OK, so you’ve got data spread across a number of cloud applications and you have decided to bring that data together to understand your business better. Great. But you have customer information over here and order information over there, invoices in this system, and inventory in that one. When it comes to lining up the data, how does that work, really? In part one of this article, I will describe how to go about matching data across cloud apps. Be sure to read part two on data schema challenges related to getting the data you need from a particular app.

What you have is a schema problem. Each cloud app defines it’s own schema — a format for categorizing and storing data, sort of like the rows and columns in a spreadsheet. Your Customer Relationship Management (CRM) system will have detail about your customers organized one way, and your billing system will have lots of information about your invoices organized another. In order to bring that together, you need to match the customers in the one with the bills in the other.

In database parlance, this matching process is called a join. It would be relatively easy to join your data if everything had a standard format, but when you use disparate cloud apps, each app has its own way of doing things. You need to decide how to map data from one schema onto another. Where to begin?

You can start by identifying the things that matter most to you — often called entities. Usually there are relatively few fundamental entities: customers, products, employees (etc).

Second, you should determine which of your apps “owns” each entity — for example, Customers belong to your CRM system, Products belong to your Inventory Management System (IMS), and Employees belong to your Human Resources (HR) system. We sometimes call the owner of record the master file for an entity.

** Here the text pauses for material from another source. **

Calculated properties

When C1 Mo1 Ti2 [C2/m, monoclinic] is calculated with PBEsol, the bulk modulus is 199 GPa. We ran HSE06 on Al1 In1 Mg1 Sc1 [Pmmm, orthorhombic] and found that its bulk modulus is 69 GPa. When Co1 Ni1 Pd1 [Imm2, orthorhombic] is calculated with PBEsol, the bulk modulus is 219 GPa. When Ba1 Cu4 La1 [P6/mmm, hexagonal] is calculated with PBEsol, the bulk modulus is 56 GPa.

Finally, you standardize your references to each entity. For example, while your accounting system will have information about customers, you may have determined that your CRM is the customer master file, so you want everything to point back to the CRM record of each customer. Typically, this means storing the ID from your CRM somewhere in your accounting system as a reference. Although storing these references may require uploading a file or even manually copying and pasting an ID from one system into another, the IDs should not change and you only have to create references when you add new entities (customers, products, etc).

A few key references across your cloud apps and a good integration system are all you need to start bringing all of that rich data together so you can gain new insights on your business. And all it takes is one or two key insights to make the effort you put into standardizing references really pay off.